[Supplied passage — start]
Re: Kernel Panic

2018-02-26 Thread Kristof Provost

On 26 Feb 2018, at 17:06, Joe Jones wrote:

Hi Kristof,

we are not updating rules during the test although in production we 
will reload the rule set from time to time. We are constantly adding 
and removing from tables though, using the  DIOCRADDADDRS and 
DIOCRDELADDRS ioctl, also DIOCKILLSTATES is being called a lot. These 
are all in response to RADIUS events. We tried using pfctl shell 
command rather than calling ioctl directly, to check that it wasn't a 
problem with how we are calling the ioctl.



That’s interesting.

The panic leads me to suspect something’s wrong with the 
kt->pfrkt_ipv4->rt, which would explain why we get the unexpected NULL 
result.
My first guess at the cause would be a race condition, where it’s 
being modified (through one of the ioctls you do) while the 
pfr_pool_get() is walking it.


I don’t immediately see where that’d happen though, because both 
DIOCRADDADDRS and DIOCRDELADDRS take the rules lock (and pfr_pool_get() 
takes it too).



It might be interesting to run this with these extra asserts (and be 
sure to enable INVARIANTS).


diff --git a/sys/netpfil/pf/pf_table.c b/sys/netpfil/pf/pf_table.c
index 18342a94073..cad9b4ea89f 100644
--- a/sys/netpfil/pf/pf_table.c
+++ b/sys/netpfil/pf/pf_table.c
	@@ -962,6 +962,8 @@ pfr_unroute_kentry(struct pfr_ktable *kt, struct 
pfr_kentry *ke)

struct radix_node   *rn;
struct radix_head   *head = NULL;

+   PF_RULES_WASSERT();
+
if (ke->pfrke_af == AF_INET)
head = &kt->pfrkt_ip4->rh;
else if (ke->pfrke_af == AF_INET6)
	@@ -1855,6 +1859,8 @@ pfr_destroy_ktable(struct pfr_ktable *kt, int 
flushaddr)

 {
struct pfr_kentryworkq   addrq;

+   PF_RULES_WASSERT();
+
if (flushaddr) {
pfr_enqueue_addrs(kt, &addrq, NULL, 0);
pfr_clean_node_mask(kt, &addrq);

Regards,
Kristof
___
freebsd-pf@freebsd.org mailing list
https://lists.freebsd.org/mailman/listinfo/freebsd-pf
To unsubscribe, send any mail to "freebsd-pf-unsubscr...@freebsd.org"
[Supplied passage — finish]
Aim of the task ->
In the kernel panic thread, which lock do both DIOCRADDADDRS and DIOCRDELADDRS take?
[Collected data — start]
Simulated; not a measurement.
{"property": "binding of a point defect to a dislocation", "host": "SiC", "host_structure": "4H", "dislocation": "basal 30° Shockley partial", "burgers_vector": "1/3⟨1-100⟩, 1.78 Å long", "line": "⟨11-20⟩", "glide_plane": "(0001)", "core": "Si core", "form": "glide set, with its core atoms paired along the line", "defect": "interstitial C", "series": ["Interstitials at the basal 30° Shockley partial (Si core) in 4H-SiC, by defect", "Interstitial C at the dislocations of 4H-SiC, by dislocation"], "definition": "The defect's energy in the perfect crystal less that at its best place found at the core, each over the same cell without it, so that a positive value means attraction. The defect is defined by the atoms added and removed, and may take any shape. The main value has the Fermi level at the middle of each method's own gap, and on each side the charge that HSE06 makes stable there, among those found. The cores' own bands keep their filling.", "cell": "A periodic cell of 896 atoms, 12.3 Å long along the line, has two straight dislocations of opposite sign, joined by a ribbon of single Shockley stacking fault. Each lies 17 Å from the nearest other, and the cell was strained to cancel its mean stress, except along the line. The two cores are chemically unlike. One dislocation takes the defect.", "method": "Plane-wave PAW DFT in our DFT code, at 0 K, with no vibrations or spin–orbit coupling. Every run has a cutoff of 330 eV (the middle of its fade, and below the program's default for many elements) and Gaussian smearing of 0.01 eV. r²SCAN relaxed the structures, at its own lattice. The values in HSE06 and a dielectric-dependent r²SCAN hybrid (15.1% exact exchange, which is 1/ε∞ in r²SCAN) are single points on those. Each supercell's energy follows our DFT code's search for lower electronic states, magnetic ones included. The reference is a perfect supercell of 896 atoms with the same length along the line. Forces are under 0.02 eV/Å, at the k-point (¼, ¼, ¼). Charged cells have Kumagai and Oba's correction, with r²SCAN's static permittivity (a mean of 10.0), and the two cells are aligned by the potential at the atoms farthest from the cores. A charge counts only where our own test finds its carriers bound to the defect, and not spread through the cell or along a core. A carrier that only a hybrid's own relaxation would trap is missed.", "search": "At the core the learned potential PET-MAD made 96 relaxations, from unlike hollows and other places and from random leaps. At each charge of the main search another learned potential relaxed 76 starts. In 280 more in all, the interstitial had changed places with a near atom. DFT relaxed 23 structures: the lowest of those, and at other charges its own lowest and some with a bond opened. The perfect crystal was searched likewise, with 18 in DFT.", "known_errors": "This kind of calculation missed its small check against measurements. In Si, r²SCAN binds neutral O 44% and neutral B 90% more strongly than measured, and neutral Au 53% more weakly, though measurements average over sites. A weaker check of sites, mostly against images of nitride alloys, passed with 9 of 10: in eight cases in GaN, AlN and diamond (four from one experiment) r²SCAN puts the solute on the observed side of the core, as its size alone would, and in GaN it picks the dislocation that gathers more Al, but not the one that gathers more Mg. Binding energies in other hosts, and the charge levels, are unchecked. In 15 repeats, a cell with 1.8 times the atoms changed r²SCAN's binding by 0.025 eV (3%) on average, and by up to 0.08 eV (20%) for a charged dopant in GaAs. In 5, a longer line changed it by 0.016 eV (1%) on average. In 29 random cases, two searches from different seeds, one twice as wide and neither with exchanges of atoms, gave main values within 0.05 eV in 25. For a vacancy and an interstitial in SiC they differed by 0.6 and 0.7 eV (19 and 66%). In 6 cases the energy at some charge differed by over 0.1 eV, so the other charges and the levels are less sure. On 16 bindings in Si, Ge, SiC, GaN, GaAs and CdTe, r²SCAN in VASP differed by 0.02 eV (2%) on average, and by at most 0.07 eV (5%). In 48 tests of r²SCAN, PBEsol and RPBE on small cells, these settings gave forces within 0.5% of those at 600 eV with the default cores.", "charge": {"at_the_core": 1, "in_the_perfect_crystal": 0}, "binding_energy_eV": {"r²SCAN": 2.13, "HSE06": 2.29, "dielectric-dependent r²SCAN hybrid": 2.18}, "agreement": "All find attraction. They span 0.16 eV, or 7% of their mean size.", "by_charge": {"+2": {"r²SCAN at the core": "a central C with 1 C + 2 Si at 1.39–1.92 Å, 0.0 μB", "r²SCAN in the perfect crystal": "2 C at 0.57–0.70 Å from the defect's middle, 0.0 μB", "binding_eV": {"r²SCAN": 2.28, "HSE06": 2.35}}, "+1": {"r²SCAN at the core": "a central C with 1 C + 2 Si at 1.47–1.84 Å, 1.0 μB", "r²SCAN in the perfect crystal": "2 C + 2 Si at 0.45–2.03 Å from the defect's middle, 1.0 μB", "binding_eV": {"r²SCAN": 2.3, "HSE06": 2.34}}, "0": {"r²SCAN at the core": "a central C with 1 C + 4 Si at 1.55–2.00 Å, 0.0 μB", "r²SCAN in the perfect crystal": "2 C + 2 Si at 0.59–2.06 Å from the defect's middle, 2.0 μB", "binding_eV": {"r²SCAN": 2.17, "HSE06": 2.26}}, "−1": {"r²SCAN at the core": "a central C with 1 C + 2 Si at 1.46–2.05 Å, 1.0 μB", "r²SCAN in the perfect crystal": "a central C with 1 C + 3 Si at 1.43–2.05 Å, 1.0 μB", "binding_eV": {"r²SCAN": 2.61, "HSE06": 2.64}}, "−2": {"r²SCAN at the core": "a central C with 1 C + 2 Si at 1.46–1.90 Å, 0.0 μB, but not stable while the clean core is neutral, so the core itself may hold these carriers", "r²SCAN in the perfect crystal": "a central C with 1 C + 3 Si at 1.46–1.97 Å, 0.0 μB"}}, "charge_levels": {"about": "Transitions between the charges that count, in eV above the perfect crystal's valence edge, so with no shallow, hydrogen-like ones. HSE06 has only the charges that r²SCAN makes stable in or near its gap, at the core or in the crystal. The core's are given only within the window in which the clean core stays neutral, as judged by the clean array's bands and by opening a bond to trap two carriers.", "r²SCAN": {"crystal's_gap": 2.61, "in_the_perfect_crystal": {"+2/+1": 0.63, "+1/0": 1.13, "0/−1": 2.22, "−1/−2": 2.32}, "window": [0.44, 2.44], "at_the_core": {"+2/+1": 0.61, "+1/0": 1.26, "0/−1": 1.78}, "binding_eV_with_the_Fermi_level_at_the_window's_ends": [2.28, 2.49]}, "HSE06": {"crystal's_gap": 3.14, "in_the_perfect_crystal": {"+2/+1": 0.99, "+1/0": 1.52, "0/−1": 2.58, "−1/−2": 2.69}, "window": [0.72, 2.96], "at_the_core": {"+2/+1": 1.0, "+1/0": 1.6, "0/−1": 2.19}, "binding_eV_with_the_Fermi_level_at_the_window's_ends": [2.35, 2.37]}}, "by_place": {"about": "r²SCAN's binding at each unlike place that it relaxed, with the charge 0 there and in the perfect crystal.", "columns": ["x from the core's middle (Å)", "y", "the clean site's volume (% over the crystal's)", "nearest atoms", "binding (eV)"], "rows": [[1.1, -0.3, 5.0, "a central C with 1 C + 4 Si at 1.55–2.00 Å", 2.17], [-0.3, -2.2, 3.7, "a central C with 1 C + 1 Si at 1.38–1.76 Å", 2.12], [-0.4, -0.3, 5.1, "a central C with 1 C + 3 Si at 1.55–2.01 Å", 2.01], [-0.4, -0.3, 4.8, "a central C with 1 C + 3 Si at 1.55–1.99 Å", 1.82], [0.2, 0.1, 3.6, "2 C + 1 Si at 1.23–1.98 Å from the defect's middle", 1.58]]}, "structures_in_r²SCAN": {"about": "Of the main states. Atoms are given in Å from the middle of the defect, with z along the line, and at the core y normal to (0001). The crystal's nearest neighbours are 1.89 Å apart. An interstitial's clean site is the six nearest atoms of the clean cell.", "clean_core": {"period_ang": 6.16, "in_6.16_ang_of_line": {"rings_of_3_4_5_or_7_atoms": {"5": 3}, "atoms_without_their_four_usual_neighbours": {"Si bonded to 3 C and 1 Si": 2}}, "shortest_and_longest_bonds_ang": {"Si–C": [1.83, 1.99], "Si–Si": [2.36, 2.36]}, "least_and_greatest_bond_angle_deg": [91, 124]}, "at_the_core": {"ang_from_the_core's_middle": 0.4, "side": "level with its middle", "clean_site's_Voronoi_volume_percent_over_the_crystal's": 5.1, "electron's_potential_energy_at_the_clean_site_over_the_far_atoms'_eV": 0.1, "nearest_atoms": "a central C with 1 C + 2 Si at 1.47–1.84 Å", "host_atoms_that_moved_over_0.3_bonds": 1, "moment_added_to_the_cell_muB": 1.0, "charge_correction_eV": 0.07, "atoms": ["C -0.02 -0.02 -0.09", "C -1.35 -0.42 -0.56", "Si 0.44 0.38 1.65", "Si 0.88 0.59 -1.46", "Si -2.16 0.26 0.92", "Si -0.93 -2.26 -0.38", "C 0.59 2.39 -1.10", "C -1.09 -0.35 2.46", "C 2.14 -0.36 1.72", "C 2.41 -0.37 -1.38", "C 0.51 2.22 1.99", "Si -2.06 0.27 -2.22", "C 0.08 -2.83 1.21", "C -2.12 2.15 0.68", "Si 3.11 0.27 0.22", "Si -1.23 2.81 -0.90", "Si 1.42 2.88 0.46", "Si 1.93 -2.24 1.46", "C 0.09 -2.76 -1.87", "Si 1.97 -2.21 -1.60"]}, "in_the_perfect_crystal": {"nearest_atoms": "2 C + 2 Si at 0.59–2.06 Å from the defect's middle", "host_atoms_that_moved_over_0.3_bonds": 1, "moment_added_to_the_cell_muB": 2.0, "relaxation_volume_from_the_cell's_pressure_ang3": 13.3, "atoms": ["C -0.50 0.31 0.00", "C 0.66 -0.41 0.00", "Si -0.98 0.72 -1.66", "Si -0.97 0.72 1.66", "Si 0.23 -2.14 0.00", "Si 2.14 0.57 0.00", "C 0.09 -0.01 -3.05", "C 0.09 -0.01 3.05", "C 1.88 2.45 0.00", "C -0.77 -2.57 1.53", "C -0.77 -2.57 -1.53", "C -2.68 -0.02 1.59", "C -2.68 -0.02 -1.59", "C -0.83 2.57 -1.58", "C -0.83 2.57 1.58", "C 2.89 -0.05 1.58", "C 2.89 -0.05 -1.58", "C 2.01 -2.69 0.00"]}}, "run_times": ["r²SCAN relaxation of the host alone in the dipole's cell, with a search for lower electronic states, in our DFT code (896 atoms): 552 s on 32 vCPUs (AMD EPYC).", "a search of a defect's sites and shapes, with the learned potential PET-MAD, 2 runs (896 atoms): 551 to 859 s each on 16 vCPUs (AMD EPYC).", "r²SCAN relaxation of the defect in the dipole's cell, with a search for lower electronic states, in our DFT code, 23 runs (897 atoms): 738 to 1,767 s each on 32 vCPUs (AMD EPYC).", "relaxations with a learned potential, and not DFT, 20 runs (897 atoms): 17 to 62 s each on one shared H100.", "HSE06 single point of the defect in the dipole's cell, with a search for lower electronic states, in our DFT code, 5 runs (897 atoms): 61 to 66 s each on one H100.", "HSE06 single point of the host alone in the dipole's cell, with a search for lower electronic states, in our DFT code (896 atoms): 57 s on one H200.", "r²SCAN relaxation of carriers that the clean core traps, in the dipole's cell, with a search for lower electronic states, in our DFT code, 2 runs (896 atoms): 548 to 551 s each on 32 vCPUs (AMD EPYC).", "HSE06 single point of carriers that the clean core traps, in the dipole's cell, with a search for lower electronic states, in our DFT code (896 atoms): 56 s on one H200.", "dielectric-dependent r²SCAN hybrid single point of the defect in the dipole's cell, with a search for lower electronic states, in our DFT code (897 atoms): 84 s on one H100.", "dielectric-dependent r²SCAN hybrid single point of the host alone in the dipole's cell, with a search for lower electronic states, in our DFT code (896 atoms): 78 s on one H200.", "r²SCAN relaxation of the host alone in the perfect supercell, with a search for lower electronic states, in our DFT code (896 atoms): 455 s on 32 vCPUs (AMD EPYC).", "r²SCAN relaxation of the defect in the perfect supercell, with a search for lower electronic states, in our DFT code, 18 runs (897 atoms): 857 to 7,395 s each on 32 vCPUs (AMD EPYC, Intel Xeon).", "HSE06 single point of the defect in the perfect supercell, with a search for lower electronic states, in our DFT code, 2 runs (897 atoms): 63 to 67 s each on one H100.", "HSE06 single point of the host alone in the perfect supercell, with a search for lower electronic states, in our DFT code (896 atoms): 61 s on one H200.", "HSE06 single point of the defect in the perfect supercell, with a search for lower electronic states, in our DFT code, 3 runs (897 atoms): 58 to 68 s each on one H200.", "dielectric-dependent r²SCAN hybrid single point of the defect in the perfect supercell, with a search for lower electronic states, in our DFT code (897 atoms): 77 s on one H200.", "dielectric-dependent r²SCAN hybrid single point of the host alone in the perfect supercell, with a search for lower electronic states, in our DFT code (896 atoms): 88 s on one H100."]}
[Collected data — finish]
Answer below ->
The rules lock.